City ready to create new Office of Equity
Proposal considered this week by the council would cost $1.125 million a year
Months after the City Council agreed to create an Office of Equity, a public hearing is planned this week to discuss the proposal's details.
Mayor Sam Adams proposed the new office in his February State of the City speech. The council agreed to spend up to $100,000 laying the groundwork for the office as part of this year's budget process.
The hearing is set for 6 p.m. Wednesday, Aug. 31, in City Hall's Council Chambers, 1221 S.W. Fourth Ave. A vote to create the office could come as soon as the following week.
The office is to be overseen by Commissioner Amanda Fritz, who is in charge of the Office of Human Relations. She dismissed that office's executive director early this year in anticipation of creation of the new equity office.
According to a City Council ordinance, the city plans to fold the human relations office and its budget into the new office. The council would add $525,000 to the existing $600,000 budget for an annual cost of $1.125 million.
On Friday Fritz said the idea of creating the new office emerged during the research and writing of the Portland Plan, the 25-year strategic policy framework that will be presented to the council by the end of the year.

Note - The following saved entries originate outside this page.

Simulation summary

According to transition-state theory on optB88-vdW//r²SCAN+rVV10, (dimethylamino)trimethylsilane adsorbed on TiN(111) surface with 1 ML of NH at the lattice positions of the next N layer (in-plane cell area 0.93 nm², pressure of the gas 10 Pa) (remark: not checked against measurements) has a log10 of the equilibrium fractional coverage by the intact molecule, ignoring reactions (250 °C) of -6.8. According to transition-state theory on r²SCAN+rVV10, MoCl5 adsorbed on a full inhibitor layer of p-toluidine (bound by toluidine → C7H8N* + ½ H2; 2.0 per nm²), less one molecule per cell, on pristine W(110) (in-plane cell area 1.48 nm², pressure of the gas 10 Pa) (remark: not checked against measurements; with estimated vibrations) has a log10 of the equilibrium fractional coverage by the intact molecule, ignoring reactions (400 °C) of 0.0. According to transition-state theory on rev-vdW-DF2//r²SCAN+rVV10, tris(acetylacetonato)ruthenium adsorbed on a-TiO2 (4.1 OH/nm²) (in-plane cell area 1.46 nm², pressure of the gas 10 Pa) (remark: not checked against measurements; a lower, reacted state exists; one patch of a glass that a learned potential made) has a log10 of the equilibrium fractional coverage by the intact molecule, ignoring reactions (250 °C) of -5.6. At the transition-state theory on r²SCAN+rVV10 level, MoCl5 adsorbed on a full inhibitor layer of trimethoxy(propyl)silane (bound by Si(nPr)(OMe)3 + H* → SiC5H13O2* + CH4O; 2.8 per nm²), less one molecule per cell, on amorphous SiO2 with 4.1 OH per nm² (1.45 nm² cell, gas at 10 Pa) (remark: not checked against measurements; one patch of a glass that a learned potential made; the slab has a lower form; with estimated vibrations) shows a log10 of the equilibrium fractional coverage by the intact molecule, ignoring reactions (400 °C) of -5.6.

First-principles data

[r2SCAN] tetragonal Zr2Ni2GaBi (I-42d): electron mass (in the ab plane) = 0.59 m_e, electron mass (along c) = 0.94 m_e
Computed values

Task: estimate the PET-OMat-S+D3(BJ) (machine-learned potential) result for P incorporated on the As sublattice in cubic indium arsenide in F-43m (1 out of 16).
Answer: substitution energy -0.01 eV

Q: What does HSE give for the BiHgBaRb (110) surface in F-43m (film 5.9 angstroms in thickness)?
A: The surface energy is 0.21 J/m².

Q: What does HISS+SOC give for Ba incorporated on the Zr sublattice in CdI2-type zirconium ditelluride (1 out of 9)?
A: The density of states within about 0.4 eV of the Fermi level is 0.229 states/eV per atom.

Q: What does mBEEF give for Ag substituting for Cu (7-fold site) in SrCuBi in R3m (1 in 8)?
A: The density of states within about 0.4 eV of the Fermi level is 0.172 states/eV per atom.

Computed values

When half-Heusler lithium zinc arsenide [F-43m] is calculated with HSE, the lattice parameter a is 5.932 angstrom, the density is 4.684 g/cc, the mean nearest-neighbour distance is 2.569 angstrom and the minimum atomic pair distance r_min is 2.569 angstrom. Experimentally, LiZnAs (F-43m) has a = 5.92 Å (antifluorite type) and a density of 4.58 g/cm³ (zincblende).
DFT results

According to DFT (r2SCAN), P on O's site in alpha-quartz SiO2 (P3221) (remark: this charge state isn't settled) has a net atomic charge of P from Bader analysis, defect charge state +5 of 2.33 e, a net atomic charge of P from Bader analysis, defect charge state +3 of 0.84 e, a net atomic charge of P from Bader analysis, defect charge state +2 of 0.10 e, a net atomic charge of P from Bader analysis, defect charge state +1 of -0.59 e, a net atomic charge of P from Bader analysis, defect charge state 0 of -1.29 e and a net atomic charge of P from Bader analysis, defect charge state -1 of -1.93 e.
At the DFT (r2SCAN) level, P_Zr in ZrSiO₄ (#141) shows a net atomic charge of P from Bader analysis, defect charge state +1 of 3.75 e, a net atomic charge of P from Bader analysis, defect charge state -1 of 2.28 e, a net atomic charge of P from Bader analysis, defect charge state -2 of 1.48 e and a net atomic charge of P from Bader analysis, defect charge state -3 of 0.91 e.
According to DFT (r2SCAN), P_Si in zircon-type HfSiO₄ has a net atomic charge of P from Bader analysis, defect charge state +1 of 3.90 e and a net atomic charge of P from Bader analysis, defect charge state -1 of 2.37 e.
According to DFT (r2SCAN), P_Si in Si₂CN₄ (#41) has a net atomic charge of P from Bader analysis, defect charge state +1 of 3.71 e and a net atomic charge of P from Bader analysis, defect charge state -1 of 2.13 e.
At the DFT (r2SCAN) level, P_Al in InAl₇N₈ (#8) (ordered alloy, Wyckoff position 2a, coordinated by 4 N at an average distance of 1.91 Å) shows a net atomic charge of P from Bader analysis, defect charge state +2 of 3.42 e and a net atomic charge of P from Bader analysis, defect charge state 0 of 1.90 e.
According to DFT (r2SCAN), P_Ta in B-Ta₂O₅ (#15) (remark: this charge state isn't settled) has a net atomic charge of P from Bader analysis, defect charge state +2 of 3.88 e and a net atomic charge of P from Bader analysis, defect charge state +1 of 3.90 e.
At the DFT (r2SCAN) level, Pᵢ in ScAl₇N₈ (#8) (ordered phase of the alloy) (remark: this charge state isn't settled) shows a net atomic charge of P from Bader analysis, defect charge state +3 of 1.98 e, a net atomic charge of P from Bader analysis, defect charge state 0 of -0.25 e and a net atomic charge of P from Bader analysis, defect charge state -1 of -0.81 e.
At the DFT (r2SCAN) level, P_In in bixbyite In₂O₃ (Wyckoff 24d, CN = 6 (O), d_avg = 2.19 Å) shows a net atomic charge of P from Bader analysis, defect charge state +2 of 3.84 e.
According to DFT (r2SCAN), Pᵢ in C (#227) has a net atomic charge of P from Bader analysis, defect charge state +1 of 3.30 e, a net atomic charge of P from Bader analysis, defect charge state 0 of 3.38 e and a net atomic charge of P from Bader analysis, defect charge state -1 of 3.44 e.
According to r2SCAN+rVV10, a neutral P atom on C's site in 4H-SiC(0001̄):H surface (0.98 nm² supercell) (remark: charges from the smooth valence density) has a Bader charge of the P atom (in the top atomic layer) of -1.26 e and a Bader charge of the P atom (in the top atomic layer, without that site's H) of -1.73 e.
According to DFT (r2SCAN), P_Ti in cubic SrTiO₃ has a net atomic charge of P from Bader analysis, defect charge state +1 of 3.63 e.
At the DFT (r2SCAN) level, P_Si in Si₂ON₂ (#36) shows a net atomic charge of P from Bader analysis, defect charge state +1 of 3.73 e and a net atomic charge of P from Bader analysis, defect charge state -1 of 2.18 e.
According to DFT (r2SCAN), P_Hf in HfZrO₄ (#65) has a net atomic charge of P from Bader analysis, defect charge state +1 of 3.83 e and a net atomic charge of P from Bader analysis, defect charge state -1 of 2.30 e.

Calculated properties

InY3N4 (space group #221) was studied in r2SCAN, where its volume equals 14.2 Å^3/atom.
SnGeO3 (space group #148) was studied in HSE06+D3, where its volume equals 14.2 Å^3/atom.
AlZnAsTe (space group #31) was studied in r2SCAN, where its volume equals 25.5 Å^3/atom.
CdHg3O4 (space group #215) was studied in HSEsol, where its volume equals 16.8 Å^3/atom.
First-principles data

r2SCAN meta-GGA gives Sc2MnZnC (P4/mmm) a ⟨q_Bader⟩(Sc) of 1.58 e, a ⟨q_Bader⟩(Mn) of 0.32 e, a ⟨q_Bader⟩(Zn) of -1.40 e and a ⟨q_Bader⟩(C) of -2.07 e.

She said equity emerged during the planning process as a value and goal that Portlanders felt strongly about, and several people and groups called for creation of the new office. It is needed in part because the city is growing more diverse, Fritz said.
'Success of this work, so that measured outcomes are better than in all the previous good-hearted attempts to eliminate disparities and achieve equity, depends on shared ownership,' Fritz said. 'We need real collaboration and transparent accountability within government, and between government and all our diverse communities. Only then will all people in all communities thrive and make Portland truly a socially, environmentally, and financially healthy place to live, work, and play.'
Equity is defined in the ordinance as existing when everyone has access to opportunities necessary to satisfy essential needs, advance their well-being and achieve their full potential.
'We are becoming a more racially and ethnically diverse city, and as a community we have a shared future,' said
Kayse Jama, executive director of the Center for Intercultural Organizing. 'Therefore, we must build the social and physical infrastructure needed to address persistent and growing disparities. We are being deliberate and systemic in our approach in creating the Office of Equity. If we are careful and intentional, we will create equity by design - not by chance.'
The ordinance creates new full-time city positions to the existing three positions that staff the Human Rights Commission. A financial analysis attached to the ordinance says additional positions will need to be created in the future.
The first priority of the office will be assuring that equity is achieved in city policies and practices, the ordinance says.
The ordinance cites numerous studies to prove equity does not exist in Portland. They include the 2009 Urban League of Portland's 'State of Black Oregon,' the 2010 Coalition of Communities of Color's 'Communities of Color in Multnomah County: An Unsettling Profile,' and demographic data presented by the Portland Commission on Disability demonstrates that significant disparities for persons with disabilities.
If approved by the council, the office will become part of the City Code.